Beijing’s mineral weapon hits Western ammunition production as antimony costs surge from $13,000 to $38,000 per ton
China has weaponized its control over critical defence minerals, blocking shipments and sending prices into orbit. Antimony prices jumped 192% from $13,000 to $38,000 per tonne in 2024, creating acute shortages for Western ammunition manufacturers.
The escalation reached a breaking point in April when Chinese customs detained a 55-ton antimony shipment at Ningbo port for three months. The cargo, bound from Australia to Mexico, was eventually released with one condition: it had to return to Australia, not reach any potential U.S. buyers.
The December Hammer Blow
Beijing dropped the hammer in December 2024, banning all exports of antimony, gallium, germanium, and superhard materials to the United States. The move came 24 hours after Washington expanded tech restrictions on China, marking the most aggressive use of mineral exports as economic warfare.
Antimony, a little-known but crucial metal for chipmakers and the defence industry, is now in short supply after Beijing moved to restrict exports. The timing was surgical as Western nations ramp up defence production amid global tensions.
Pentagon Scrambles for Domestic Supply
The U.S. military’s dependence on Chinese antimony became stark when Defence Department officials realized they had no domestic production. During WWII and the Korean War, the U.S. Government commissioned antimony and tungsten production from Stibnite under the authority of the Strategic Metals Act of 1939, but those mines closed decades ago.
Now the Pentagon is betting big on reopening them. Perpetua Resources received approval for a $1.8 billion loan to develop the Stibnite Gold Project in Idaho, which would be one of Washington’s largest investments ever in a domestic mine. The Stibnite project maintains one of the largest antimony reserves not subject to Chinese influence.
But there’s a problem: The decision comes after eight years of rigorous inter-agency federal permitting. Even with fast-track approval, the mine won’t produce antimony until 2027 at earliest.
Ammunition Plants Hit First
Defense contractors are already feeling the squeeze. Antimony hardens bullets and shells, making it essential for ammunition production. As Western countries ramp up the production of military equipment, the shortage of antimony a critical mineral which has become an increasingly pressing issue.
Antimony prices have surged since April 2024 due to a severe supply shortage. According to data from S&P Global, the price of antimony doubled in July 2024 and reached a record high of $22,750 per ton by August 6- before climbing even higher.
Companies are scrambling for alternatives. Some are routing purchases through Thailand and Mexico, trying to obscure the Chinese origin. But Beijing has shown it will track shipments even when they’re just transiting through Chinese ports, as the Ningbo incident proved.
China’s Mineral Chokehold
China controls the entire supply chain of these minerals. The country processes 90% of global antimony, regardless of where it’s originally mined. This vertical integration gives Beijing unprecedented leverage over Western defense industries.

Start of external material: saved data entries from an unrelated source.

Estimates, from a fitted model

Table. ML-estimated forbidden gap [eV].
Ca<sub>6</sub>In<sub>10</sub>S<sub>21</sub> is 2.65
Mg<sub>0.98</sub>Fe<sub>0.02</sub>CO<sub>3</sub> is 4.80
As<sub>2</sub>GeSe<sub>8</sub>Sr<sub>3</sub> is 1.38
BaH2C0.94I0.06SO3F is 5.23
Cd<sub>0.54</sub>Hg<sub>0.46</sub>Se is 0.72
Ir2SiO5 is 2.20
As0.04P1.96Pd3S8 is 2.17
BaMn<sub>3</sub>O<sub>17</sub>P<sub>4</sub>Sc<sub>2</sub> is 4.03
CsYCdSe<sub>2.85</sub>Te<sub>0.15</sub> is 2.40
S<sub>0.05</sub>Mo<sub>0.95</sub>O<sub>2</sub> is 1.20
AsCrSe<sub>3</sub> is 0.78
BiP<sub>3</sub>S<sub>12</sub>Sr<sub>3</sub> is 2.69
Pb(Sn3S4)2 is 1.14
Cs<sub>1.97</sub>K<sub>0.03</sub>AgBiBr<sub>6</sub> is 2.14
Ho3Ga3HgTe4S6 is 1.81
cubic Br<sub>6</sub>K<sub>2</sub>Pd (Fm-3m) is 1.58
LaCl<sub>2.9</sub>Br<sub>0.1</sub> is 6.67
CsGaS<sub>8</sub>Y<sub>4</sub> is 2.75
Tl0.3Rb0.7GaSe2 is 2.04
Sn<sub>0.97</sub>Ir<sub>0.03</sub>I<sub>2</sub> is 2.10
Cs3Bi0.9Sb1.1Br9 is 2.39
La<sub>3</sub>S<sub>7</sub>W is 1.32
Al<sub>3</sub>EuNi<sub>2</sub>S<sub>21</sub>Y<sub>9</sub> is 1.72
C<sub>9</sub>O<sub>9</sub>Os<sub>3</sub>S<sub>2</sub> is 3.37
AsMgOY is 2.07
monoclinic Mg<sub>0.09</sub>Ga<sub>1.91</sub>O<sub>3</sub> (C2/m) is 5.00
TmInTe3 is 0.96
Li<sub>3</sub>PSe<sub>4</sub> is 2.52
Ag<sub>2</sub>BaSiTe<sub>4</sub> is 1.30
Cs<sub>0.9</sub>Rb<sub>0.1</sub>Ag<sub>2</sub>TeS<sub>6</sub> is 2.07
NaPS<sub>10</sub>Ta<sub>2</sub> is 1.95
Ag2Rh2SiSe6 is 1.01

The restrictions aren’t just about antimony. Gallium and germanium are critical for semiconductors and night vision equipment. Superhard materials are used in precision manufacturing for defense systems. China banned all of them simultaneously, maximizing the impact on Western military production.
The Workaround Problem
Western buyers are trying creative solutions. Unusually large quantities of antimony have started flowing into the United States from Thailand and Mexico since China’s export ban. But this routing game has limits.
Chinese officials have made clear they’re watching. The Ningbo port detention sent a message: Beijing will police global supply chains, even for materials that never touched Chinese soil. Australian antimony heading to Mexico through Chinese logistics networks is fair game for interdiction.
Military Metals Gold Rush
The antimony crisis has triggered a mining rush. Military Metals Corp expanded its antimony portfolio as prices surged, acquiring the Trojarová project in Slovakia, the West Gore project in Nova Scotia, and the Last Chance project in Nevada.
But new mines take years to develop. Even if every Western antimony project moves forward at maximum speed, China will maintain its chokehold on supply for the rest of this decade.
The Strategic Calculation
China’s mineral weapon represents sophisticated economic warfare. Rather than completely cutting off exports ,which might trigger emergency legislation, Beijing is calibrating pressure to maintain Western dependence while demonstrating its capacity for disruption.
The strategy works because it exploits decades of Western complacency. Defence contractors outsourced mineral processing to China without considering national security implications. Now those chickens are coming home to roost.
The Stibnite project has exceptional economics, with an expected payback period of less than three years, but economics don’t matter if Western ammunition plants run out of raw materials first.
The Next Phase
China’s mineral offensive is just beginning. Beyond the current restrictions, Beijing controls cobalt (electric vehicle batteries), rare earths (guided missiles), and lithium (energy storage). Each represents another pressure point in the growing economic cold war.
The antimony crisis has exposed a fundamental vulnerability: Western military power depends on Chinese raw materials. Until that changes, Beijing holds cards that no amount of NATO spending can immediately counter.